Certain statements contained in this filing which are not statements of historical fact constitute forward-looking statements within the meaning of the Private Securities Litigation Reform Act (the ‘‘Act’’). Such statements include certain plans, expectations, goals, projections and benefits relating to the merger transaction among the Company, Guernsey and Mr. Patrella, which are subject to numerous assumptions, risks and uncertainties. Words such as ‘‘believes,’’ ‘‘anticipates,’’ “likely,” “expected,” ‘‘intends’’ and other similar expressions are intended to identify forward-looking statements but are not the exclusive means of identifying such statements. Please refer to the Company’s Annual Report on Form 10-K for the year ended December 31, 2013, as well as its other filings with the SEC, for a more detailed discussion of risks, uncertainties and factors that could cause actual results to differ from those discussed in the forward-looking statements.

 

 
 

 

In addition to factors previously disclosed in reports filed by the Company with the SEC, risks and uncertainties for the Company, First Financial Bank, Guernsey, The Guernsey Bank and the combined institution include, but are not limited to: the possibility that any of the anticipated benefits of the proposed merger will not be realized or will not be realized within the expected time period; the risk that integration of Guernsey’s operations with those of the Company’s will be materially delayed or will be more costly or difficult than expected; the inability to close the merger in a timely manner; diversion of management's attention from ongoing business operations and opportunities; the failure to satisfy other conditions to completion of the merger, including receipt of required regulatory and other approvals; the failure of the proposed merger to close for any other reason; the challenges of integrating and retaining key employees; the effect of the announcement of the merger on the Company’s, First Financial’s, Guernsey’s, The Guernsey Bank’s or the combined company's respective customer relationships and operating results; the possibility that the merger may be more expensive to complete than anticipated, including as a result of unexpected factors or events; and general competitive, economic, political and market conditions and fluctuations.
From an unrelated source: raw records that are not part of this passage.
formula; space group; case; functional; result
orthorhombic TlBiMo₂O₆; Pmm2; under biaxial strain of -3% in the (100) plane; r2SCAN+rVV10; "distance from O to its farthest first-shell neighbor 2.194 Å; strain perpendicular to the (100) plane 2.575 %"
orthorhombic tantalum pentoxide; Cmmm; -2.4% [001] uniaxial strain; PBE; "distance from O to its farthest first-shell neighbor 2.241 Å; average Poisson strain 0.189 %"
orthorhombic CdZn₂O₃; Cmc2₁; under biaxial strain of -1% in the (001) plane; PBE; "distance from O to its farthest first-shell neighbor 2.237 Å; strain perpendicular to the (001) plane 1.035 %"
M'-yttrium tantalate; -; +2% [010] uniaxial strain; PBE; "distance from O to its farthest first-shell neighbor 2.002 Å; average Poisson strain -0.339 %"
monoclinic ordered Mg₂Zr₀.₅Ti₀.₅O₄; C2/m; +1.5% [001] uniaxial strain; PBEsol; "distance from O to its farthest first-shell neighbor 2.114 Å; average Poisson strain -0.429 %"
orthorhombic HfSnO₄; Cmmm; -2.4% [100] uniaxial strain; PBEsol; "distance from O to its farthest first-shell neighbor 2.091 Å; average Poisson strain 0.416 %"
monoclinic TiHf₂NbO₈; P2; +1.5% [010] uniaxial strain; PBEsol; "distance from O to its farthest first-shell neighbor 2.096 Å; average Poisson strain -0.661 %"
monoclinic InSc₃O₆; Cm; under biaxial strain of +2.4% in the (010) plane; PBE; "distance from O to its farthest first-shell neighbor 2.447 Å; strain perpendicular to the (010) plane -1.320 %"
Computed values

## CaSi4O9 [P-1]
r²SCAN results
enthalpy of formation: -3.1 eV/atom

## Cu2MgO4 [I41/a]
r²SCAN results
enthalpy of formation: -1.3 eV/atom

## α-LiNbWO6
r²SCAN results
enthalpy of formation: -2.6 eV/atom

## InSn2Bi [Pmmn]
r2SCAN+rVV10 results
enthalpy of formation: 0.0 eV/atom

## CsK2BiO3 [P213]
HSE06 results
enthalpy of formation: -1.3 eV/atom

## Na7Pr16CuGeRu7O48 [P-1]
r²SCAN results
enthalpy of formation: -2.6 eV/atom

## Mn4Co3 [R-3]
r²SCAN results
enthalpy of formation: -0.2 eV/atom

## CaY2ZrTe6 [C2/m]
r2SCAN+rVV10 results
enthalpy of formation: -1.5 eV/atom

## ZrCo4Cd [F-43m]
r²SCAN results
enthalpy of formation: -0.1 eV/atom

## Ta8Pt2C7 [R-3m]
r²SCAN results
enthalpy of formation: -0.7 eV/atom

## Sn14Te13S [R-3]
HSEsol results
enthalpy of formation: -0.3 eV/atom

## Ba3AgN [Pm-3m]
PBEsol results
enthalpy of formation: -0.3 eV/atom

## Ba3Ga2WO9 [P-3m1]
r²SCAN results
enthalpy of formation: -2.7 eV/atom

## Ti5O9 [Cm]
r²SCAN results
enthalpy of formation: -3.2 eV/atom
experiment: Ti5O9 (P-1): formation enthalpy = -4319.5 kJ/mol, or -3.1978 eV/atom (298 K)

## Sc2WO6 [Pbcn]
r²SCAN results
enthalpy of formation: -3.2 eV/atom

## NaNbF6 (sodium hexafluoroniobate(V)) [R-3]
r²SCAN results
enthalpy of formation: -3.4 eV/atom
Simulation summary

NbWCN (space group P3m1), at 12 GPa by LDA → DOS within ~0.2 eV of EF 0.447 states/eV per atom
tetragonal Fe-Co compound FeCo₈ (space group I4/mmm), -2% strain applied along the [100] axis by PBEsol → calculated VBM–CBM gap 0.00 eV
hexagonal Co₆In₂SnSb (cobalt indium tin antimonide) (space group P6̄m2) by BLYP → total magnetic moment per atom 0.55 μB/atom
Co2Pt5Ni3 (space group C2/m), +1.6% biaxial strain in the (001) plane by r²SCAN-L → total magnetic moment per atom 0.80 μB/atom
Y3GaO6 (space group Cmc21), -1% biaxial strain in the (001) plane by HSE06 → volume per atom 13.0 Å³ per atom
Ti2TaNbCo12 (space group P4/mmm), +1.6% uniaxial strain along [100] by r2SCAN → DOS within ~0.4 eV of EF 1.015 states/eV per atom, strain energy Es 2.217 meV/atom, uniaxial tensile stress (negative in compression) 4.041 GPa
CoPt2Zn (space group P4mm) by PBEsol+DMFT → maximum long-time d-shell magnetic moment in the paramagnetic phase 1.255 Bohr magnetons, largest equal-time local magnetic moment of any d shell 1.697 Bohr magnetons, quasiparticle mass renormalization 3.377
Ti2MoGe6 (space group C222), -0.5% biaxial strain in the (001) plane by r2SCAN → longest center-to-vertex distance in the Mo coordination polyhedron 2.820 Å, ε⊥ (normal to the (001) plane) 0.165 %
trigonal Pt-Zn-Al compound Pt₂ZnAl₂ (space group P3̄m1), pressurized to 8 GPa by vdW-DF3-opt2 → DOS within ~0.2 eV of EF 0.301 states/eV per atom
hexagonal La-Li-In compound LaLiIn (space group P6₃/mmc) by PET-MAD-S 1.6 (machine-learned potential) → lowest ω_opt(Γ) (< 0 if imaginary) 66.70 cm^-1
tetragonal Mn₂Cu₉Sb (manganese copper antimonide) (space group P4/mmm), pressurized to 3 GPa by r2SCAN → volume per atom 12.9 Å³ per atom
orthorhombic tin monoselenide (space group Pnma), uniaxially strained by +1.5% along [001], zero transverse strain by HSE06 → calculated lowest direct bandgap 1.480 eV [experiment: unstrained SnSe (orthorhombic layered Pmcn, Pnma): smallest direct gap 1.05 eV (300 K, polarised white-light reflection/transmission)]
tetragonal V-Ru-Co-Ga compound VRuCoGa (space group P4mm) by HSE06 → polycrystalline transverse sound velocity 3.292 km s⁻¹, Debye temperature from elastic constants 464.9 K
rhombohedral cesium hexafluorotantalate(V) (space group R3̄m) by HSE06+BSE → exciton binding energy (lowest direct state) 4.280 eV, first bright exciton energy EX 4.813 eV, optical absorption threshold at 10 per micron 6.445 eV, R(589 nm) 4.221 %, n at 589 nm 1.517
rhombohedral V₃Mn₃Sb₂ (vanadium manganese antimonide) (space group R32) by MGGAC (remark: doubtful: a missing or small moment may come from starting with too little spin, or none) → DOS within ~0.2 eV of EF 0.857 states/eV per atom
MoCuCo (space group P21/m) by HSE06 → DOS within ~0.2 eV of EF 0.229 states/eV per atom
Calculated properties

* the gas-phase dissociative ionization e⁻ + PtOBr2 → PtBr2 + O⁺ + 2 e⁻: CCSD(T)//ωB97X-D3(BJ) (remark: not checked against measurements; a ground state's spin is unsure) thermochemical threshold energy at 0 K 16.02 eV
* amorphous HfO2 with 6.7 OH/nm², reaction O-H* + HfI4 → O-HfI3* + HI at a full inhibitor layer of butylphosphonic acid (bound by BuPO3H2 + OH* → PC4H10O3* + H2O; 3.3 per nm²), less one molecule per cell,, surface cell area 1.19 nm²: HSE06-D3(BJ)//r2SCAN+rVV10 (remark: not checked against measurements; from a constrained structure, not a true saddle; one patch of a glass that a learned potential made; the products lie above the transition state) transition-state energy (relative to the separated reactants) -1.03 eV, shift of the transition-state energy by the inhibitor (inhibited less uninhibited surface, each at its best site) 1.58 eV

All forward-looking statements included in this filing are based on information available at the time of the filing. The Company assumes no obligation to update any forward-looking statement.

 

Item 9.01               Financial Statements and Exhibits.

 

  (d) Exhibits:
     
  2.1 Agreement of Merger between First Financial Bancorp., Guernsey Bancorp, Inc. and Robert D. Patrella, dated as of April 29, 2014. *

 

* Schedules and exhibits have been omitted pursuant to Item 601(b)(2) of Regulation S-K. A copy of any omitted schedules or exhibits will be furnished supplementally to the SEC upon its request.

 

 
 

 

SIGNATURES

 

Pursuant to the requirements of the Securities Exchange Act of 1934, the registrant has duly caused this report to be signed on its behalf by the undersigned hereunto duly authorized.

 

  FIRST FINANCIAL BANCORP.

 

  By: /s/ Anthony M. Stollings
    Anthony M. Stollings
    Executive Vice President, Chief Financial Officer
    and Chief Administrative Officer
     
Date:    May 2, 2014    

 

 
 

 

Form 8-K First Financial Bancorp.

 

Exhibit Index

 

Exhibit No. Description
   
2.1 Agreement of Merger between First Financial Bancorp., Guernsey Bancorp, Inc. and Robert D. Patrella, Ohio, dated as of April 29, 2014.*

 

* Schedules and exhibits have been omitted pursuant to Item 601(b)(2) of Regulation S-K. A copy of any omitted schedules or exhibits will be furnished supplementally to the SEC upon its request.